My query is will equation (1) will be valid if the random variables are not independent and not identically distributed.

Any help in this regard will be highly appreciated.

Answer 1

Using the assumptions we can develop the equation you provided.

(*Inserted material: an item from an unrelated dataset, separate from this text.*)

Calculations on ZnEt2 adsorbed on bare β-Si3N4(0001) (coverage 0.67 per nm², intact) with r2SCAN+rVV10 (remark: the surface is metastable, as it has a lower form; at best metastable, as a reacted form is lower in r2SCAN+rVV10) yield a slab deformation energy of 0.12 eV, an E_def(adsorbate) of 0.19 eV, an E_int between the deformed adsorbate and surface of -1.02 eV and a change in nonlocal dispersion energy on adsorption of -0.23 eV.
Calculations on the reaction PH2* → PH* + H* (decomposition of an adsorbed fragment; the group's H moves to a surface Ge atom that is two bonds from its site, and its P atom bonds to a surface Ge atom that is two bonds from its site) at the two atoms of one dimer (Ge-PH2 and Ge-H) on Ge monolayer on Si(001)-(2×1), bare except at the reaction site (2.36 nm² supercell) with r2SCAN+rVV10 (remark: a state with two lone dangling bonds may have a lower, spin-polarized form) yield a d_H-Ge (new bond, final state) of 1.53 Å and a d_P-Ge (new bond, final state) of 2.46 Å.
With transition-state theory on rev-vdW-DF2//r2SCAN+rVV10 (no better than guessing on published processes), we obtain for the initial uptake of Mo(CO)6 after the inhibitor butyl(dimethylamino)dimethylsilane (100 Pa; a layer with a one-molecule gap in each cell wherever it stays) on clean (110) surface of molybdenum in comparison with amorphous SiO2 bearing 4.1 OH per square nanometer (gas-phase precursor at a pressure of 10 Pa) (remark: this method missed its lab check on sticking probabilities; first steps on ideal surfaces, not a film's selectivity; one patch of a glass that a learned potential made; the slab has a lower form; this approach missed its lab check on selectivity; uptake on Mo(110) may be too high; uptake on SiO2 is rough) a log10 of the ratio of the uptake rate on Mo(110) to that on SiO2 at 150 °C of 16.4, a log10 of the ratio of the uptake rate on Mo(110) to that on SiO2 at 250 °C of 14.0 and a log10 of the ratio of the uptake rate on Mo(110) to that on SiO2 at 350 °C of 12.4.
Calculations on the gas-phase ion-pair formation e⁻ + GaH3(NCMe) → GaH3⁻ + MeCN⁺ + e⁻ (NCMe: acetonitrile) with CCSD(T)//ωB97X-D3(BJ) (remark: not checked against measurements) yield a thermochemical threshold at 0 K of 12.43 eV.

Let $T_1 = \min_{i}{Z_i}$, and let's find the PDF of $T_1$, by first deriving the CDF of $T_1$: $$P(T_1 \leq t) = P(\min_{i}{Z_i} \leq t) = 1-P(\min_{i}{Z_i} >t) = 1-P(Z_1>t,...,Z_N>t)$$ Here we use the fact that the random variables are independent to get: $$ = 1-P(Z_1>t)*...*P(Z_N>t)$$ Assuming i.i.d: $$P(T_1 \leq t) = 1-P(Z_1>t)^N = 1-(1-P(Z_1 \leq t))^N = 1-(1-F_{Z_1}(t)))^N$$ To find the PDF, we take the derivative of the CDF we just developed to get: $$\frac{d}{dt}P(T_1 \leq t)=N(1-F_{z_1}(t))^{N-1}*f_{z_1}(t)$$ Which is the exact formula you have.

Nevertheless, these assumptions aren't required but they do make our life easier.

Note: without loss of generality I used $Z_1$, however, you can choose any $Z_i$ since i.i.d.

Answer 2

Lack of independence makes this too complicated.

Independent but not identically distributed is still possible to analyse:

• The CDF of the minimum is $$F_{Z_{(1)}}(x) = 1- \prod\limits_i (1-F_{Z_i}(z))$$
• Taking the derivative and tidying up, the density of the minimum is $$f_{Z_{(1)}}(x) = \sum\limits_j\dfrac{f_{Z_j}(x)}{1-F_{Z_j}(z)} \prod\limits_i (1-F_{Z_i}(z))$$

As you would hope, this density becomes (1) from the question when the $Z_i$ are identically distributed.